The whole idea of music awards kind of rubs me the wrong way. Treating art like a sporting competition just doesn't seem quite right, and for that reason - and a bit of lazyness - I've never voted in the Polaris Prize.
But at the end of the day that $20,000 prize can really help an indie band, and I want it to go to someone who deserves it. As well, if I didn't cast a vote, it would mean I wouldn't be able to complain about whoever wins either.
Turns out all my initial five picks have all made it onto the long list, which either means I'm a music critic cliché without an ounce of creativity, or that I have impeccable taste that no one could disagree with. While most of them didn't get a 5N rating when we ran the reviews, in retrospect they all deserved it.
Here's who I think should win this year (in no particular order):
The moment I heard this album I fell in love.
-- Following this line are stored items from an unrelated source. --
Relaxed structures: Ru4CuAl5

Films of Ru4CuAl5 were cut with (110) or (101) faces. Each has the bulk's composition, and bare surfaces. Indices refer to the conventional cell of the ordered crystal (P4/mmm). On the cubic axes of the simpler crystal in which Cu and Ru aren't told apart, (110) is of the type {110} and (101) is of the type {510}. The in-plane lattice was held at the bulk's, and all atoms relaxed.

The (110) surface of Ru4CuAl5 (P4/mmm), 8.5 Å film, relaxed in r2SCAN:
40
Lattice="14.5564 0 0 0 4.2616 0 0 0 19.3818" pbc="T T F"
Cu 0 2.131 6.404
Al 1.459 0 6.474
Al 13.097 0 6.474
Ru 2.839 2.131 6.482
Ru 5.806 2.131 6.538
Ru 8.75 2.131 6.538
Ru 11.717 2.131 6.482
Al 4.328 0 6.571
Al 7.278 0 6.596
Al 10.228 0 6.571
Al 1.485 2.131 8.543
Al 13.071 2.131 8.543
Al 4.31 2.131 8.618
Al 7.278 2.131 8.632
Al 10.247 2.131 8.618
Cu 0 0 8.736
Ru 2.779 0 8.652
Ru 5.787 0 8.668
Ru 8.769 0 8.668
Ru 11.777 0 8.652
Cu 0 2.131 10.646
Al 7.278 0 10.75
Ru 2.779 2.131 10.73
Ru 5.787 2.131 10.713
Ru 8.769 2.131 10.713
Ru 11.777 2.131 10.73
Al 1.485 0 10.838
Al 4.31 0 10.764
Al 10.247 0 10.764
Al 13.071 0 10.838
Ru 5.806 0 12.844
Ru 8.75 0 12.844
Al 4.328 2.131 12.811
Al 7.278 2.131 12.786
Al 10.228 2.131 12.811
Ru 2.839 0 12.899
Ru 11.717 0 12.899
Al 1.459 2.131 12.908
Al 13.097 2.131 12.908
Cu 0 0 12.978

The (110) surface of Ru4CuAl5 (P4/mmm), 8.5 Å film, relaxed in PBEsol:
40
Lattice="14.5173 0 0 0 4.254 0 0 0 19.3818" pbc="T T F"
Cu 0 2.127 6.401
Al 1.456 0 6.452
Al 4.312 0 6.545
Al 10.205 0 6.545
Al 13.061 0 6.452
Ru 2.838 2.127 6.505
Ru 11.679 2.127 6.505
Al 7.259 0 6.562
Ru 5.79 2.127 6.577
Ru 8.728 2.127 6.577
Ru 2.771 0 8.649
Ru 11.746 0 8.649
Al 1.467 2.127 8.554
Al 4.288 2.127 8.638
Al 10.229 2.127 8.638
Al 13.05 2.127 8.554
Cu 0 0 8.717
Ru 5.774 0 8.661
Ru 8.743 0 8.661
Al 7.259 2.127 8.652
Al 4.288 0 10.744
Al 7.259 0 10.729
Al 10.229 0 10.744
Cu 0 2.127 10.665
Ru 2.771 2.127 10.733
Ru 5.774 2.127 10.721
Ru 8.743 2.127 10.721
Ru 11.746 2.127 10.733
Al 1.467 0 10.827
Al 13.05 0 10.827
Ru 5.79 0 12.805
Ru 8.728 0 12.805
Al 4.312 2.127 12.836
Al 7.259 2.127 12.82
Al 10.205 2.127 12.836
Ru 2.838 0 12.877
Ru 11.679 0 12.877
Al 1.456 2.127 12.93
Al 13.061 2.127 12.93
Cu 0 0 12.981

The (101) surface of Ru4CuAl5 (P4/mmm), 11.8 Å film, relaxed in r2SCAN:
40
Lattice="14.865 0 0 0 3.0134 0 0 0 24.1872" pbc="T T F"
Al 0.9 1.507 6.553
Ru 8.726 0 6.71
Ru 11.219 0 7.166
Al 3.913 1.507 7.264
Cu 14.074 0 7.584
Al 6.946 1.507 7.828
Ru 2.103 0 8.062
Al 9.674 1.507 8.521
Ru 5.116 0 8.752
Al 12.41 1.507 8.791
Al 0.479 1.507 9.348
Ru 7.965 0 9.593
Al 3.314 1.507 9.97
Ru 10.92 0 10.152
Cu 13.617 0 10.552
Al 6.194 1.507 10.667
Ru 1.486 0 11.064
Al 9.132 1.507 11.346
Ru 4.432 0 11.738
Al 11.904 1.507 11.879
Al 14.766 1.507 12.309
Ru 7.374 0 12.449
Al 2.674 1.507 12.841
Ru 10.32 0 13.124
Al 5.611 1.507 13.52
Cu 13.053 0 13.635
Ru 0.885 0 14.035
Al 8.491 1.507 14.217
Ru 3.84 0 14.594
Al 11.327 1.507 14.839
Ru 6.689 0 15.435
Al 14.261 1.507 15.396
Al 2.131 1.507 15.666
Ru 9.703 0 16.125
Al 4.86 1.507 16.359
Cu 12.597 0 16.604
Al 7.893 1.507 16.924
Ru 0.587 0 17.021
Ru 3.08 0 17.478
Al 10.906 1.507 17.634

The (101) surface of Ru4CuAl5 (P4/mmm), 11.8 Å film, relaxed in PBEsol:
40
Lattice="14.8257 0 0 0 3.008 0 0 0 24.1872" pbc="T T F"
Al 0.908 1.504 6.546
Ru 8.721 0 6.74
Ru 11.212 0 7.19
Al 3.907 1.504 7.263
Cu 14.024 0 7.549
Al 6.918 1.504 7.809
Ru 2.099 0 8.077
Al 9.66 1.504 8.534
Ru 5.104 0 8.771
Al 12.405 1.504 8.803
Al 0.469 1.504 9.343
Ru 7.943 0 9.595
Al 3.304 1.504 9.973
Ru 10.896 0 10.158
Cu 13.584 0 10.561
Al 6.172 1.504 10.665
Ru 1.482 0 11.066
Al 9.115 1.504 11.346
Ru 4.418 0 11.75
Al 11.881 1.504 11.88
Al 14.719 1.504 12.307
Ru 7.356 0 12.437
Al 2.659 1.504 12.842
Ru 10.292 0 13.121
Al 5.602 1.504 13.523
Cu 13.016 0 13.626
Ru 0.878 0 14.029
Al 8.47 1.504 14.214
Ru 3.831 0 14.592
Al 11.305 1.504 14.844
Ru 6.67 0 15.416
Al 14.195 1.504 15.384
Al 2.114 1.504 15.653
Ru 9.675 0 16.11
Al 4.856 1.504 16.378
Cu 12.576 0 16.638
Al 7.867 1.504 16.924
Ru 0.562 0 16.997
Ru 3.054 0 17.447
Al 10.866 1.504 17.641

Beautifully restrained blues from an alternate universe. Despite the title, this is not their debut album, but if there is a god, it will be the album that makes them famous, which is more possible now that Arts & Crafts have hooked them up with international distribution.
The concept is simple enough: record your neighbours talking about happiness, find phrases that suggest melody, and write music around these accidental hooks. The result is amazingly compelling, and much more accessible than the experimental approach suggests.
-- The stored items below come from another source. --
Relaxed structures from a DFT study of an O vacancy near the interface of amorphous SiO2 on monolayer MoS2

They can include metastable forms and reference structures, such as a clean host or a free molecule. Learned potentials proposed many of the starting structures, and made any amorphous part.

A periodic cell (H8Mo16O85S32Si41, charge +1, net moment 1 μB), relaxed in r2SCAN+rVV10:
182
Lattice="12.6898 0 0 0 10.9897 0 0 0 22.2049" pbc="T T T"
S 0.862 0.004 1.523
S 4.028 0.003 1.536
S 7.197 0.003 1.521
S 8.785 2.747 1.515
S 11.966 2.748 1.513
S 2.447 2.753 1.528
S 5.612 2.751 1.528
S 0.864 5.497 1.52
S 4.03 5.497 1.532
S 7.195 5.493 1.531
S 10.38 5.493 1.52
S 2.452 8.243 1.548
S 5.616 8.244 1.529
S 11.96 8.239 1.514
S 8.785 8.253 1.521
S 10.373 10.987 1.508
Mo 0.859 1.834 3.079
Mo 4.031 1.839 3.088
Mo 7.203 1.835 3.079
Mo 10.374 1.831 3.067
Mo 2.444 4.583 3.087
Mo 5.613 4.579 3.088
Mo 8.789 4.575 3.075
Mo 11.969 4.58 3.071
Mo 0.853 7.324 3.082
Mo 4.038 7.325 3.093
Mo 7.206 7.331 3.081
Mo 10.373 7.333 3.069
Mo 2.439 10.079 3.093
Mo 5.621 10.075 3.085
Mo 8.787 10.075 3.074
Mo 11.961 10.074 3.068
S 0.845 0.005 4.64
S 4.032 0.003 4.64
S 7.209 0.005 4.636
S 5.621 2.749 4.644
S 8.794 2.744 4.633
S 2.44 2.75 4.643
S 11.956 2.75 4.618
S 0.852 5.495 4.64
S 4.03 5.494 4.648
S 7.208 5.495 4.637
S 10.377 5.497 4.615
S 2.439 8.24 4.642
S 5.624 8.245 4.646
S 8.79 8.246 4.635
S 11.956 8.248 4.631
S 10.373 10.984 4.612
H 10.747 6.394 6.708
H 4.844 0.183 6.942
O 10.694 1.389 7.256
H 10.802 0.447 7.423
O 10.729 3.951 7.712
O 10.821 6.598 7.655
O 5.222 0.495 7.773
O 0.376 2.701 7.767
H 10.429 8.369 7.757
O 9.937 9.205 7.869
Si 11.454 2.554 8.056
O 7.439 9.977 8.092
Si 10.68 5.29 8.619
Si 8.624 9.122 8.794
Si 6.094 10.562 8.752
Si 1.433 2.437 8.997
O 8.105 7.625 9.092
O 9.235 5.295 9.364
O 5.263 9.342 9.413
O 6.511 5.651 9.608
O 0.928 1.007 9.68
O 11.353 2.314 9.683
O 11.913 5.301 9.664
O 5.911 3.19 9.869
Si 8.006 6.23 9.855
O 6.535 0.577 9.989
O 1.205 3.572 10.168
O 4.027 5.066 10.348
O 1.637 6.133 10.35
O 8.874 9.761 10.264
Si 12.192 1.16 10.456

I think a lot of critics are really rooting for this to win, even if it's just to see how mainstream media cope with their name. Then again, considering that their lead singer is now a Fox News commentator (representing the progressive left, in case you were worried), maybe the world is ready for a bit of foul language. No matter what happens, this Toronto hardcore punk band are well on their way to reinventing and reviving the genre, and have forced a lot of us to admit that punk is not in fact dead after all.
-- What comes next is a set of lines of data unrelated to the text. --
Ru 2.885 27.425 10.276
O 1.426 15.042 10.784
O 4.344 15.042 10.784
O 1.444 31.342 10.787
O 4.326 31.342 10.787
O 1.48 5.842 11.227
O 4.29 5.842 11.227
Ru 0 13.704 11.203
O 1.408 22.209 11.24
O 4.363 22.209 11.24
Ru 2.885 30.009 11.206
O 2.885 3.349 11.289
O 0 19.746 11.257
Ba 0 3.459 11.362
Ba 2.885 19.776 11.371
O 1.338 12.292 11.498
O 4.432 12.292 11.498
O 2.885 26.084 11.543
O 1.549 28.535 11.466
O 4.221 28.535 11.466
Ba 2.885 9.729 11.605
O 0 9.798 11.582
Ba 0 26.13 11.736
Ba 0 3.455 18.336
O 2.885 3.5 18.529
O 0 19.787 18.49
Ba 2.885 19.856 18.466
O 1.549 1.05 18.606
O 4.221 1.05 18.606
O 1.338 17.292 18.574
O 4.432 17.292 18.574
Ba 2.885 9.809 18.7
Ba 0 26.126 18.71
O 1.408 7.375 18.832
O 4.363 7.375 18.832
O 0 9.839 18.814
O 1.48 23.743 18.844
O 4.29 23.743 18.844
O 2.885 26.236 18.782
Ru 0 15.881 18.868
Ru 2.885 32.221 18.865
O 1.426 14.543 19.288
O 4.344 14.543 19.288
O 1.444 30.888 19.284
O 4.326 30.888 19.284
Ru 2.885 2.16 19.796
Ru 0 18.453 19.791
Ru 0 7.973 19.909
Nb 2.885 13.235 19.884
Ru 2.885 24.358 19.933
Nb 0 29.569 19.871
O 1.416 11.96 20.276
O 4.355 11.96 20.276
O 1.478 28.297 20.274
O 4.292 28.297 20.274
Ru 0 10.526 20.627
Ru 2.885 26.848 20.608
O 2.885 0.237 20.749
Ba 0 0.46 20.739
O 1.435 19.077 20.707
O 4.335 19.077 20.707
O 1.426 2.821 20.765
O 4.344 2.821 20.765
O 0 16.509 20.75
Ba 2.885 16.839 20.783
Ba 2.885 6.971 21.04
O 1.306 9.11 20.993
O 4.464 9.11 20.993
Ba 0 23.194 21.013
O 1.566 25.475 21.015
O 4.204 25.475 21.015
O 0 6.49 21.059
O 2.885 22.941 21.065
Ba 0 13.992 21.537
Ba 2.885 30.33 21.514
O 2.885 14.117 21.557
O 0 30.447 21.551
Tl 0 4.178 22.15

Gorgeously intimate electronic pop music, and perfectly understated. Some might complain that it's not nearly the game-changing album their debut was, but I'd counter that it's actually a stronger collection of songs, even if their style doesn't stand out from the crowd as starkly as it once did.
I always respected Joel Plaskett, but to be honest, never really got into him and wasn't expecting amazing things from this record. After all, it's hard to name even one truly great triple album, and the idea seems all the more preposterous in the iPod era. Well, he sure proved me wrong, and I'm still pissed off that someone stole it from my desk shortly after I reviewed it.